### Your instructions
After finding the line containing "gas-phase reaction AlH2Br" below, please output that line and each following one through the line containing "gas-phase addition reaction", exactly as written.

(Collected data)
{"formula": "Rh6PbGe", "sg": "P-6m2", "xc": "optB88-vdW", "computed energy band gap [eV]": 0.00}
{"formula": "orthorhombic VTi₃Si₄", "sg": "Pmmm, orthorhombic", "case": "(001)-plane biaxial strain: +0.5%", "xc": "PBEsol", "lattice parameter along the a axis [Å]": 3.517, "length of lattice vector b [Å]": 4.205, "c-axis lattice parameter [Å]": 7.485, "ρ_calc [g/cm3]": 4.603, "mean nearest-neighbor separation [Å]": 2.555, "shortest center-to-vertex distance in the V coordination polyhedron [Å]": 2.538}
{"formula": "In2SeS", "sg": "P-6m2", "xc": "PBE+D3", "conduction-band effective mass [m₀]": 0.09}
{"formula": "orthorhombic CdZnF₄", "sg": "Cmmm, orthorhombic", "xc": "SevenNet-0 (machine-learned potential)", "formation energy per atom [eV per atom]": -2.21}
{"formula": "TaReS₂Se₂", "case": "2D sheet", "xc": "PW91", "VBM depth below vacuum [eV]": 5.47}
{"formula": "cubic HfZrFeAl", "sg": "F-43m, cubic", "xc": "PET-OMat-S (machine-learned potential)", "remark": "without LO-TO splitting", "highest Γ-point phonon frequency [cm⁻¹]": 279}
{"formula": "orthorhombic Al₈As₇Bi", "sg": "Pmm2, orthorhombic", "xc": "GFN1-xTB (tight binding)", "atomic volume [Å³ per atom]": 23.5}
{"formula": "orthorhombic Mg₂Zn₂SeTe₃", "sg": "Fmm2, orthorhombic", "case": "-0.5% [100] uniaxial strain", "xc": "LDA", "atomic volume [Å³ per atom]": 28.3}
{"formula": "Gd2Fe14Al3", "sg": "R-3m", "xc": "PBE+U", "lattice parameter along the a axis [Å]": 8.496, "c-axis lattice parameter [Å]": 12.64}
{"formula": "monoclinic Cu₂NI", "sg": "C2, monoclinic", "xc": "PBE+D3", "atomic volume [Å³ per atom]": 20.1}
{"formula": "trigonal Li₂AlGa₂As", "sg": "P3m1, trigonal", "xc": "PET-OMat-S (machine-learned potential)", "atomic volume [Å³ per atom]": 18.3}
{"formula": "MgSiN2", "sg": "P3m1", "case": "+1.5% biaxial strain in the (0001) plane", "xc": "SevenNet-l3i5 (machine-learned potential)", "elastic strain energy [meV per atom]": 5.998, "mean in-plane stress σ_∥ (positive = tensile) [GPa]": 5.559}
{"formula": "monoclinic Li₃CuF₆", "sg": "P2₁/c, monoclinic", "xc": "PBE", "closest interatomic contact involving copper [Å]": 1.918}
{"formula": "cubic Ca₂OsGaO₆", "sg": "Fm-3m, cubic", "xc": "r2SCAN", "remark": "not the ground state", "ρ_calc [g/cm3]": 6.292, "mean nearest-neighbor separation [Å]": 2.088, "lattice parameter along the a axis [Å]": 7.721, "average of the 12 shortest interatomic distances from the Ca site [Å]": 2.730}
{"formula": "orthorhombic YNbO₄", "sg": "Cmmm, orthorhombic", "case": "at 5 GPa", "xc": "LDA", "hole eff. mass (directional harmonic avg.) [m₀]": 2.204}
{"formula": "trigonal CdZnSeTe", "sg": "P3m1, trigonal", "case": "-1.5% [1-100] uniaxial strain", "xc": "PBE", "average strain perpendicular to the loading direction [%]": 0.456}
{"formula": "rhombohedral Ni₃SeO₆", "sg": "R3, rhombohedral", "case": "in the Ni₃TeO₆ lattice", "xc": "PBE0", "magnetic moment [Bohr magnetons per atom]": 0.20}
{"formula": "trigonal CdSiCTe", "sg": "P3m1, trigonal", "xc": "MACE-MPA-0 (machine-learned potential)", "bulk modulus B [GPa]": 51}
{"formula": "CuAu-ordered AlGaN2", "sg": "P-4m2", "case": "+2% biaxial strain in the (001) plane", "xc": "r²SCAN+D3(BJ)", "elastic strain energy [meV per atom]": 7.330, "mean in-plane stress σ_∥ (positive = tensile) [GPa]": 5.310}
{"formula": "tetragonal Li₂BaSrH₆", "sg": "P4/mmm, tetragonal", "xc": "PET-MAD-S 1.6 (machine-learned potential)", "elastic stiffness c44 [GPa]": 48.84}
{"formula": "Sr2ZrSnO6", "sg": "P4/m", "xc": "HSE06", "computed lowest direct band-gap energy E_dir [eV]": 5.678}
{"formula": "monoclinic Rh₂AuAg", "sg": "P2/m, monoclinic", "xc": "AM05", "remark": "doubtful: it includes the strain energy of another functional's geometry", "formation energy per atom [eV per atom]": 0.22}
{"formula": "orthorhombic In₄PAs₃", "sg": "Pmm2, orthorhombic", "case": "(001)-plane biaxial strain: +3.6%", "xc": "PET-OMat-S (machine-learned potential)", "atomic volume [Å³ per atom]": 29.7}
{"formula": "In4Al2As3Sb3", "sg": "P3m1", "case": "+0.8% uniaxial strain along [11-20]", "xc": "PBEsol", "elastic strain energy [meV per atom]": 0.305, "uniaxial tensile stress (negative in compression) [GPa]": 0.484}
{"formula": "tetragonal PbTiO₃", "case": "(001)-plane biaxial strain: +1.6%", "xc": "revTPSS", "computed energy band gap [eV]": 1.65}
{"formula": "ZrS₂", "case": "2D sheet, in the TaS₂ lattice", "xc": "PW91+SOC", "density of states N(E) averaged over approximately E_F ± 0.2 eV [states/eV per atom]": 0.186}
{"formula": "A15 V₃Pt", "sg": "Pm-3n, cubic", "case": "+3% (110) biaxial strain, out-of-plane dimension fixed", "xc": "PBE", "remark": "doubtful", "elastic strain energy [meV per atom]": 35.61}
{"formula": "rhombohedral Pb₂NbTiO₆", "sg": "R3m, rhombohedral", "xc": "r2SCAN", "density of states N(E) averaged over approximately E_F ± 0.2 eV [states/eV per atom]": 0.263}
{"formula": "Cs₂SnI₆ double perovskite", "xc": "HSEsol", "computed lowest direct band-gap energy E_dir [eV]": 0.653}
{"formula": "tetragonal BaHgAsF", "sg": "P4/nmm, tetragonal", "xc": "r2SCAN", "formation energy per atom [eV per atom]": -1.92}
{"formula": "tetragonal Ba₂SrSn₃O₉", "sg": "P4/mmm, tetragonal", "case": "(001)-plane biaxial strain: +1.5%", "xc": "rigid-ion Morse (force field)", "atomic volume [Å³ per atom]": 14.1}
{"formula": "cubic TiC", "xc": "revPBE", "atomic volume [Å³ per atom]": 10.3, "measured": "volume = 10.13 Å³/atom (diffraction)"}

==

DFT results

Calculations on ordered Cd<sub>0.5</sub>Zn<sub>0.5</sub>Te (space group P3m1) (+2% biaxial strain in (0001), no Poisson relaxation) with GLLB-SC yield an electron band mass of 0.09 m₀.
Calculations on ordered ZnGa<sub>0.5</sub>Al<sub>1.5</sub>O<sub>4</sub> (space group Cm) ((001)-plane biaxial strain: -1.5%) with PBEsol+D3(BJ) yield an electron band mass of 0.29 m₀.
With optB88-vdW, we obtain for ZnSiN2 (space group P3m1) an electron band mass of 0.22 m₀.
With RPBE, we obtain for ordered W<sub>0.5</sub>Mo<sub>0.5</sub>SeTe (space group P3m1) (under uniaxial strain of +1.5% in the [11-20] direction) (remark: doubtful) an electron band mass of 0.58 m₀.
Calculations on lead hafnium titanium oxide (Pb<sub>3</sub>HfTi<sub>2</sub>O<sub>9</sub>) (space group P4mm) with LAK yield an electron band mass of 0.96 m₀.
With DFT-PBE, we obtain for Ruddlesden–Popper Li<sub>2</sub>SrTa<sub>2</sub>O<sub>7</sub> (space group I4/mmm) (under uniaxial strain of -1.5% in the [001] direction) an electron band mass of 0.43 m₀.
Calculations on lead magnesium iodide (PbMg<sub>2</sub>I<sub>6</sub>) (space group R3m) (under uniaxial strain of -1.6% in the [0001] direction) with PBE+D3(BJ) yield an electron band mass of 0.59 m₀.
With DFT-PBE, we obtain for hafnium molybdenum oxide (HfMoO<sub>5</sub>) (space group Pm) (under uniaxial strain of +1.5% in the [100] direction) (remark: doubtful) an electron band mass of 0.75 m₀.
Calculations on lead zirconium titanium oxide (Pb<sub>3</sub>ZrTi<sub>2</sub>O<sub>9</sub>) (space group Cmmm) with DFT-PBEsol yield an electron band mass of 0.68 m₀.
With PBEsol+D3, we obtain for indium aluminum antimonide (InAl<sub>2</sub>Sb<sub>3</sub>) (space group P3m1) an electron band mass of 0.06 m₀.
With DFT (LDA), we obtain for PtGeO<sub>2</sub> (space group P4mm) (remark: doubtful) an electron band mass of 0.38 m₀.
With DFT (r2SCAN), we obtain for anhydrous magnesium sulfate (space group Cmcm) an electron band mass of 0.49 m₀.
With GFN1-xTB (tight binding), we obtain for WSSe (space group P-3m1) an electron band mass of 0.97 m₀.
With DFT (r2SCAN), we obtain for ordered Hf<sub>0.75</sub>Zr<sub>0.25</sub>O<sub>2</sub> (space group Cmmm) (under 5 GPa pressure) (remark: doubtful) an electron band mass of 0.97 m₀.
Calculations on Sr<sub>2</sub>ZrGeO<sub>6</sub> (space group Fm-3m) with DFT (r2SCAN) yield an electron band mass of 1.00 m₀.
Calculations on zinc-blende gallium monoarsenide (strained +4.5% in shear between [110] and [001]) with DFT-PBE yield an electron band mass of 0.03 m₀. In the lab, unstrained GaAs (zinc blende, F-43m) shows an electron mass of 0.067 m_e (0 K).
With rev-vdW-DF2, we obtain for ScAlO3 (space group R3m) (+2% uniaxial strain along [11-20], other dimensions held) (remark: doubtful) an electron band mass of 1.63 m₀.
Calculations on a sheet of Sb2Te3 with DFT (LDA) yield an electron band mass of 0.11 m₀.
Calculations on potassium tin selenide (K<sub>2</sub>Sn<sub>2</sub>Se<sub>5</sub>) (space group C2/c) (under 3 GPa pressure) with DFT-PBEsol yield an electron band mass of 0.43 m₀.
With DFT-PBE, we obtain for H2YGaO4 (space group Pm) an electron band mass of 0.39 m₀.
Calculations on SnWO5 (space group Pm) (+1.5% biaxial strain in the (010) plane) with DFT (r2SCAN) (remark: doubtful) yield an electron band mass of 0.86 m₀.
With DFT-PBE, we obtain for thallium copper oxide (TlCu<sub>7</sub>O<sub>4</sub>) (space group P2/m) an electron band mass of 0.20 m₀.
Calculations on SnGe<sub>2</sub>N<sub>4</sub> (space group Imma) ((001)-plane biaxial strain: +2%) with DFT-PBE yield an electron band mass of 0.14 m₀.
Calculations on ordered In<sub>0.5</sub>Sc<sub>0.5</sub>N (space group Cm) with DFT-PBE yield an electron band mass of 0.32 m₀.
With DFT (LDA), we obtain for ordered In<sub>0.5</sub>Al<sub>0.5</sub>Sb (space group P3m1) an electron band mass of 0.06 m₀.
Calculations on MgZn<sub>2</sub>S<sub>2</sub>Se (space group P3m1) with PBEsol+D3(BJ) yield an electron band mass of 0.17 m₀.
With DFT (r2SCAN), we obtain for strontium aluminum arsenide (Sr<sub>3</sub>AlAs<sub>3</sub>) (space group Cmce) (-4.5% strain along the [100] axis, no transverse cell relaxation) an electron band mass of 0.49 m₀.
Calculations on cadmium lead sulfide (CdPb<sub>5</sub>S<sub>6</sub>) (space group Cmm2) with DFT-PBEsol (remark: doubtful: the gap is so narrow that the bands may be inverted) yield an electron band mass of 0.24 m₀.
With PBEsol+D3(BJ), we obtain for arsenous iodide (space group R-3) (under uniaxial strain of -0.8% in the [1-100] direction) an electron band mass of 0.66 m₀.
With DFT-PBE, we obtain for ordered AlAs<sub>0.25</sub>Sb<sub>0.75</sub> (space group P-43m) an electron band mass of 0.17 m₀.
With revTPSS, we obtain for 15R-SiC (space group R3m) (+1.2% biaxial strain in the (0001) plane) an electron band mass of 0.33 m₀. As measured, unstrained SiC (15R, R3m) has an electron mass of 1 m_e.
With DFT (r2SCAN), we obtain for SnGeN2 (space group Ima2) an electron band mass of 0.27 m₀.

==

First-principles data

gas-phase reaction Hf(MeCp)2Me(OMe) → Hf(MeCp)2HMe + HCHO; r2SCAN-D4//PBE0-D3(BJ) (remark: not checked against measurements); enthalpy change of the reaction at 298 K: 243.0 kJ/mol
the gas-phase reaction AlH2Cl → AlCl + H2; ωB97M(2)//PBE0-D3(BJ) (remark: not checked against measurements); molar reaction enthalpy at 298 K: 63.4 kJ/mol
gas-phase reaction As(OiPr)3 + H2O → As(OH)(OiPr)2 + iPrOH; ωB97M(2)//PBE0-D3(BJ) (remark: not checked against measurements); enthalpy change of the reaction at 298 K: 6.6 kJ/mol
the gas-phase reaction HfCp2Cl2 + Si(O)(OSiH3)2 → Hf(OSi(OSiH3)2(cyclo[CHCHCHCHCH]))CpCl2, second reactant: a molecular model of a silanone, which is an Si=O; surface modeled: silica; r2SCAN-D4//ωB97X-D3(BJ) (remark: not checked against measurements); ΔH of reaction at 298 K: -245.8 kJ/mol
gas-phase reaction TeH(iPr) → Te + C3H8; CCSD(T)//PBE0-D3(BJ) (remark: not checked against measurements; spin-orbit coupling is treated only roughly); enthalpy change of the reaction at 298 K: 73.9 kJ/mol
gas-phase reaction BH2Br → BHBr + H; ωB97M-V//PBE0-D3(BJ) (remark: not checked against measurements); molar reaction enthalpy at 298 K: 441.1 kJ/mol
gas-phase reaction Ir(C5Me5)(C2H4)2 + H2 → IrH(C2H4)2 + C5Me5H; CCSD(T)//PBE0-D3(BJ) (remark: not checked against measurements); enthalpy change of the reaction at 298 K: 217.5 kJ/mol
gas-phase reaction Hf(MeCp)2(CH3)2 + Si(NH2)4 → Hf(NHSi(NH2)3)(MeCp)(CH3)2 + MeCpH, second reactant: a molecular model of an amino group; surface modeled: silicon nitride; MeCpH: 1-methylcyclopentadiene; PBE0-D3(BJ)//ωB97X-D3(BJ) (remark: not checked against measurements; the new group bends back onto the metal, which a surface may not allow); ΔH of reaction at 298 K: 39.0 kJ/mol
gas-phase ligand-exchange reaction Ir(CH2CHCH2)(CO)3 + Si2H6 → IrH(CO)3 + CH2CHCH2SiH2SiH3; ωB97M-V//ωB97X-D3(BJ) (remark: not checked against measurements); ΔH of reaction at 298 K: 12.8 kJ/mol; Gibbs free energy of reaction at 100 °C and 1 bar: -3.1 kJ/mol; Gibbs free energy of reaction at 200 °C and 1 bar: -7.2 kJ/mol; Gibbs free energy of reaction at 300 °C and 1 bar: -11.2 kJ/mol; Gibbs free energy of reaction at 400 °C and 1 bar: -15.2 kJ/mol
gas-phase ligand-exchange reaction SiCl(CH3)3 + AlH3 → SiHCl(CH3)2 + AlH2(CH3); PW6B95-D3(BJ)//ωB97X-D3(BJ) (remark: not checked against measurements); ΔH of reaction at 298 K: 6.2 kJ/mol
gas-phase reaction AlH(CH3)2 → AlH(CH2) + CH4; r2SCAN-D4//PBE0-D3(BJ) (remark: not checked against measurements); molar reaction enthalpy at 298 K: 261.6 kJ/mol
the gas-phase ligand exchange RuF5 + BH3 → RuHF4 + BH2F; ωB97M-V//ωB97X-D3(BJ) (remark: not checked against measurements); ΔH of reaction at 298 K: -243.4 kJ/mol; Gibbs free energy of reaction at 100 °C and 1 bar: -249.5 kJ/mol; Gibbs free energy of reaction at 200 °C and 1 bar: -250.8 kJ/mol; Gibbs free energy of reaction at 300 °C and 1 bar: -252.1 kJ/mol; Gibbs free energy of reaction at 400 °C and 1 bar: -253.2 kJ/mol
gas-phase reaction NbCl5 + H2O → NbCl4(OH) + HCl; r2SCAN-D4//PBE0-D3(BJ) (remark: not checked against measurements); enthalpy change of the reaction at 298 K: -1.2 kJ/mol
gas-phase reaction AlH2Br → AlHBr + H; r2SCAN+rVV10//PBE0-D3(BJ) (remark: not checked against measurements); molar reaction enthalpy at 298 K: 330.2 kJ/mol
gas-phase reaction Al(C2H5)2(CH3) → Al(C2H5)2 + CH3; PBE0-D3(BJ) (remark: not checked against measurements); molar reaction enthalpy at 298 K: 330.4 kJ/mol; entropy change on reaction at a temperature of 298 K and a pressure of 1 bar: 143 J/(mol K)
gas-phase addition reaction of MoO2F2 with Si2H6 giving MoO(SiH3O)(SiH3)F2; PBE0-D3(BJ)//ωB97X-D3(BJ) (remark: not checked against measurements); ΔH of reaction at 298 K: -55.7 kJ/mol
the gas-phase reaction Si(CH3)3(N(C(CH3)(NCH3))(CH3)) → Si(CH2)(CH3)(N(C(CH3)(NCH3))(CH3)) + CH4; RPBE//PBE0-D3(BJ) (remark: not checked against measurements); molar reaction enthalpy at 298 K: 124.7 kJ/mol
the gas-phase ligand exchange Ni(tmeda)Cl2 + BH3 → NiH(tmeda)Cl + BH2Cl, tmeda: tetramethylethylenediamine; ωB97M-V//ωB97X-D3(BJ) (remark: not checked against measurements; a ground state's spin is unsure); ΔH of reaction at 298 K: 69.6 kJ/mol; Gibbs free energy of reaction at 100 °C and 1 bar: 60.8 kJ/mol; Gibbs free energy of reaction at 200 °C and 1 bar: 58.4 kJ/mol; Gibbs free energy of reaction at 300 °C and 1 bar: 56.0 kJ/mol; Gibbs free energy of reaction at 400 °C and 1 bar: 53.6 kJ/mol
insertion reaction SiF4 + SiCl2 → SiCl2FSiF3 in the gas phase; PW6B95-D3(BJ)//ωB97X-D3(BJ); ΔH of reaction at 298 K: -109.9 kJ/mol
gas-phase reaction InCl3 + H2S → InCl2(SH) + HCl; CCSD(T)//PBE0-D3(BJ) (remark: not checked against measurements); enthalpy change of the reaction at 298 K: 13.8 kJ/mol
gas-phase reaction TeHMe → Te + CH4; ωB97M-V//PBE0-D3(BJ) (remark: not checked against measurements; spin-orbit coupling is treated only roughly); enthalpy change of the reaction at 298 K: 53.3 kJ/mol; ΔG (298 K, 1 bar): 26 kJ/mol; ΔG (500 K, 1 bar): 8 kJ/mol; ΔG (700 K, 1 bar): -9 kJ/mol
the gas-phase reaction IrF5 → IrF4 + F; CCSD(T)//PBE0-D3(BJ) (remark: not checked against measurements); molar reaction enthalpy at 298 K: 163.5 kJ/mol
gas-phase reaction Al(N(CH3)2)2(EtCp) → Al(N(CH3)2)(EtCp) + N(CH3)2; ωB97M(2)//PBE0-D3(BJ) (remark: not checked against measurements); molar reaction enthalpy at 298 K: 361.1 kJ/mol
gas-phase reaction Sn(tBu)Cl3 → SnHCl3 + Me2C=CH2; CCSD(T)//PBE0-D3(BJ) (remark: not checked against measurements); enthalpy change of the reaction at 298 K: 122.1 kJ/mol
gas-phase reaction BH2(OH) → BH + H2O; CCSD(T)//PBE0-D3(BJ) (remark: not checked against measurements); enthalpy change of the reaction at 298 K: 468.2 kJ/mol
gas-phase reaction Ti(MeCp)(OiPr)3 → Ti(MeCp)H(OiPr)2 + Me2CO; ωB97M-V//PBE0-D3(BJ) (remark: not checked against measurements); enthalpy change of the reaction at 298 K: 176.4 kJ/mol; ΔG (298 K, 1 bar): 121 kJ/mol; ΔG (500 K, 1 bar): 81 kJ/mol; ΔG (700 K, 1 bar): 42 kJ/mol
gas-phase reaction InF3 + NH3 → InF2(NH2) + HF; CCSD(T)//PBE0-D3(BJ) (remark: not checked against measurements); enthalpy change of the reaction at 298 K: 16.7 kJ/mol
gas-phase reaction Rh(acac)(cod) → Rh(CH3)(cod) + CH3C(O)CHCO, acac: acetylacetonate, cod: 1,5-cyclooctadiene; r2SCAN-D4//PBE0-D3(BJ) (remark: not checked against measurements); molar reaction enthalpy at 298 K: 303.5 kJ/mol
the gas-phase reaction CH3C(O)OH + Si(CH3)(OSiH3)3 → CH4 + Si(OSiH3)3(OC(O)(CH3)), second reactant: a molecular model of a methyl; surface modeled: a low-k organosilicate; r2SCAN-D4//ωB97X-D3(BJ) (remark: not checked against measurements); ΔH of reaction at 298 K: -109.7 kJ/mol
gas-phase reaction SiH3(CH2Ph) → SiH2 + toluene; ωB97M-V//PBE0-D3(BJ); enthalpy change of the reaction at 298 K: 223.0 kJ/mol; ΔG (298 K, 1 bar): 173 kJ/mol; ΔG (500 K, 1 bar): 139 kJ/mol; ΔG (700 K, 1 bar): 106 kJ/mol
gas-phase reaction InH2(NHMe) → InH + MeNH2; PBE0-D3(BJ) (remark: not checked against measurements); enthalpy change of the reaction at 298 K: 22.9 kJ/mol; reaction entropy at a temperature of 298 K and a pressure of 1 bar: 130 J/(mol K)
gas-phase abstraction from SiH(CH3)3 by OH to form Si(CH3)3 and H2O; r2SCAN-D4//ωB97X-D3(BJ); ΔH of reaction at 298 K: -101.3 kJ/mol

### Output for this exercise
gas-phase reaction AlH2Br → AlHBr + H; r2SCAN+rVV10//PBE0-D3(BJ) (remark: not checked against measurements); molar reaction enthalpy at 298 K: 330.2 kJ/mol
gas-phase reaction Al(C2H5)2(CH3) → Al(C2H5)2 + CH3; PBE0-D3(BJ) (remark: not checked against measurements); molar reaction enthalpy at 298 K: 330.4 kJ/mol; entropy change on reaction at a temperature of 298 K and a pressure of 1 bar: 143 J/(mol K)
gas-phase addition reaction of MoO2F2 with Si2H6 giving MoO(SiH3O)(SiH3)F2; PBE0-D3(BJ)//ωB97X-D3(BJ) (remark: not checked against measurements); ΔH of reaction at 298 K: -55.7 kJ/mol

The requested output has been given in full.